A NEW train station in Wellington is moving along the tracks with a planning application set to be submitted within days.
A dedicated team is already working on the project and the proposals will be lodged with Somerset West and Taunton Council in December.
If the local authority grants permission, the new station would be built on a site adjacent to the Longforth Farm estate.
Construction work could begin as early as 2024 and the first trains could potentially stop at Wellington the following year.
Taunton Deane MP Rebecca Pow has just chaired the latest meeting of the steering group looking at bringing the station to the town, along with a further station in Cullompton.
Ms Pow said: “Things are progressing well.
“Great Western Railway have set up a dedicated team to work on the project and the formal planning application will be going into Somerset West and Taunton Council in December.
“This region is working on the most new stations of anywhere in the country and a survey was done recently amongst the people of Wellington and it showed that the number one priority that people wanted was to get a rail station.

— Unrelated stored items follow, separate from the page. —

Within ML-r²SCAN with HSE06 band edges, the point defect N_{O} in monoclinic MnInPu₂O₈ (C2/c) (remark: further charges may be stable) is found to have a transition level above valence band (0/-1) of 1.38 eV.
Within ML-DFT-r2SCAN, Al2Ge2BiRh3 (P-4) is found to have a plasma frequency of 3.27 eV.
amorphous Si83Ta14Mg3 oxynitride with 36% N was studied in ML-DFT-r2SCAN (remark: a learned potential made the glass), where its formation energy equals -2.13 eV/atom.
Within ML-r²SCAN with HSE06 band edges, the point defect Al_{Ga} in monoclinic Sr₆Y₂Ga₄O₁₅ (C2) (remark: further charges may be stable) is found to have a transition level above valence band (0/-1) of 5.22 eV.
Within ML-r²SCAN+rVV10, CuZn(110) on MgF2(110) (rutile structure) (remark: this method failed a lab check) is found to have a work of separation of 0.48 J/m².
Within ML-r²SCAN+rVV10, rhombohedral Lu₂Ca₂Si₂Te (R3̄m) is found to have a formation energy of -0.92 eV per atom.
the (110) triclinic ReBi₂SbN₄(TeN₃)₂ surface (P1̄) was studied in ML-DFT-r2SCAN, where its ionization energy equals 5.34 eV.
Within ML-r²SCAN+rVV10, cubic NbN (100) on top of cubic Si (100) (remark: this method failed a lab check) is found to have a work of separation of 1.76 J/m².
Within ML-r²SCAN+rVV10, cubic YIr₂ (111) on top of orthorhombic Pd₂B (101), fit 4 (remark: this method failed a lab check) is found to have a work of separation of 3.61 J/m².
Within ML-HSE06+D3, CdHgW2Se2S4 (R3m) (remark: without LO-TO splitting) is found to have a highest zone-center phonon of 427 cm⁻¹.
Within ML-r²SCAN+rVV10 with HSE06 band edges, rutile-structured GeO₂ (110) covered by CuPd (110) is found to have an electron barrier of 0.83 eV.
Within ML-r²SCAN+U and HSE06, orthorhombic K₂MoF₅ (Pnma) is found to have a static dielectric constant of 6.13.
Within ML-HSE06 + SOC, the SiGe (Ge fraction 0.875)/InAlP (In fraction 0.5) interface on GaAs(001) (remark: this method failed a lab check) is found to have a hole barrier from the first layer into the second of 1.24 eV.
Within ML-r²SCAN+rVV10, amorphous (TiO₂)₀.₃₈₂(Nb₂O₅)₀.₁₈₄(GeO₂)₀.₃₀₃(La₂O₃)₀.₁₃₂ (remark: a learned potential made the glass) is found to have a density of 4.74 g/cm³.
cubic Mg₂Cu (Fm3̄m) was studied in ML-DFT-r2SCAN (remark: without LO-TO splitting), where its highest zone-center phonon equals 252 cm⁻¹.
Within ML-r²SCAN+rVV10 with HSE06 band edges, tetragonal NdOCl (001) grown on monoclinic TiS₃ (001) (remark: 4f levels left out) is found to have a valence offset (film less substrate) of -2.02 eV.
Al0.25Ga0.75As/Hg0.0625Zn0.9375Se on GaAs(001) was studied in ML-HSE06 + SOC (remark: this method failed a lab check), where its hole barrier from the first layer into the second equals 0.68 eV.
Within ML-r²SCAN+rVV10, Al(111) on WO3(001) (monoclinic tungsten trioxide structure) (remark: this method failed a lab check) is found to have a work of separation of 1.32 J/m².
Within ML-r²SCAN+rVV10 with HSE06 band edges, a film of cubic LaSn₃ (100) on rhombohedral TlBiS₂ (011̄2) (remark: this method failed a lab check) is found to have an electron barrier of -0.51 eV.
Within ML-r²SCAN+rVV10 with HSE06 band edges, Zn vacancy in ZnSe (P63mc) (in the growth that favours it most) (remark: further charges may be stable) is found to have a formation energy with Fermi level in mid gap of 0.95 eV.
crystalline Zr3NbN4 on amorphous ZrO2 with 7 O/nm² between them was studied in ML-DFT-r2SCAN (remark: a learned potential made the glass), where its unrelaxed work of separation equals 5.01 J/m².
monolayer SnSe on ZrSiSe was studied in ML-r²SCAN+rVV10 with HSE06 band edges (remark: this method failed a lab check), where its electron barrier equals 1.40 eV.
Within ML-G0W0 with spin-orbit coupling, K2Sc3InSe6 (C2/m) is found to have a predicted band gap of 1.82 eV.
La2Cr2Te8Rh6Pb3 (Cmce) was studied in ML-r²SCAN+rVV10, where its predicted band gap equals 0.00 eV.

“We’ve made the business case, but it really is important that people want to support this as well.
“What I’m going to do next is that I’ll be requesting a meeting with the new Rail Minister, Huw Merriman, to make sure that he’s fully aware of what we need and that we keep our whole project on track.
“We’ve had money from the Restoring Railways fund as a priority and we need to just keep this going so that we can actually start to deliver the project potentially by the end of 2024/early 2025.”

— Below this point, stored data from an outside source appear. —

Properties predicted by machine learning for known or invented materials (not calculations):

| Crystal | Space group | Theory | Abbe number |
|---|---|---|---|
| FeH₁₀O₁₆P₄ | P-1, No. 2 | ML-r2SCAN+U+rVV10 shifted to the HSE06 gap | 72 |
| RaZnSO4 | P3 | ML-r2SCAN shifted to the HSE06 gap | 46.8 |
| O₆SrTeZr | P-31c, No. 163 | ML-r2SCAN+U shifted to the HSE06 gap | 41.7 |
| C₉K₇NO₂ | P2₁, No. 4 | ML-r2SCAN+rVV10 shifted to the HSE06 gap | 14.8 |
| wakefieldite (yttrium orthovanadate) | - | ML-r2SCAN shifted to the HSE06 gap | 27.9 |
| Cd₃Cl₁₂CsK₃Rb₂ | P2₁/m, No. 11 | ML-r2SCAN+rVV10 shifted to the HSE06 gap | 40.4 |
| Rb3BiBr6 | P21/c | ML-r2SCAN+rVV10 shifted to the HSE06 gap | 18.1 |
| Cr₂CsGaO₈ | P-3m1, No. 164 | ML-r2SCAN shifted to the HSE06 gap | 16.0 |
| MnO₄Ru | Pmn2₁, No. 31 | ML-r2SCAN+U shifted to the HSE06 gap | 6.6 |
| Ac₂O₄SeTeY₂ | I4mm, No. 107 | ML-r2SCAN shifted to the HSE06 gap | 13.4 |
| yttrium oxytungstate | P321, No. 150 | ML-r2SCAN shifted to the HSE06 gap | 28.6 |
| Li3Mg2ScBe4Se9 | R-3 | ML-r2SCAN shifted to the HSE06 gap | 13.2 |
| Na2CeTeO6 | P-31c | ML-r2SCAN shifted to the HSE06 gap | 22.6 |
| CaFe₂O₁₂Sb₂Zn₃ | Pn-3, No. 201 | ML-r2SCAN+U shifted to the HSE06 gap | 21.7 |
| C16H16N2O2Sn | P21/c | ML-r2SCAN+rVV10 shifted to the HSE06 gap | 11.8 |
| F₁₃Na₅Zr₂ | C2/m, No. 12 | ML-r2SCAN shifted to the HSE06 gap | 85 |
| CaGa₃O₁₃P₃ | P2₁/m, No. 11 | ML-r2SCAN+U shifted to the HSE06 gap | 71 |
| C5H6NiO4 | P2/c | ML-r2SCAN+rVV10 shifted to the HSE06 gap | 53.7 |
| Ga₄O₈Sn | C2/m, No. 12 | ML-r2SCAN+U shifted to the HSE06 gap | 40.9 |
| CsO₃RbSe | P-3m1, No. 164 | ML-r2SCAN shifted to the HSE06 gap | 42.7 |
| CdNb₄O₁₁ | P-1, No. 2 | ML-r2SCAN shifted to the HSE06 gap | 22.3 |
| ILuS | Pmmn, No. 59 | ML-r2SCAN+rVV10 shifted to the HSE06 gap | 16.7 |
| CsCaAlF6 | Imma | ML-r2SCAN shifted to the HSE06 gap | 109 |
| CaGa₂O₇Sb₂ | R32, No. 155 | ML-r2SCAN shifted to the HSE06 gap | 24.3 |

Network Rail hopes to have developed a detailed design for the proposed station and a full business case to submit to the Department for Transport before the end of December next year.
Stations in Wellington and Cullompton would serve the Great Western mainline from London Paddington to Penzance and would sit either side of Tiverton Parkway Station.
The old Wellington Station was one of 2,000 stations nationwide closed under the ‘Beeching Axe’ on October 5, 1964.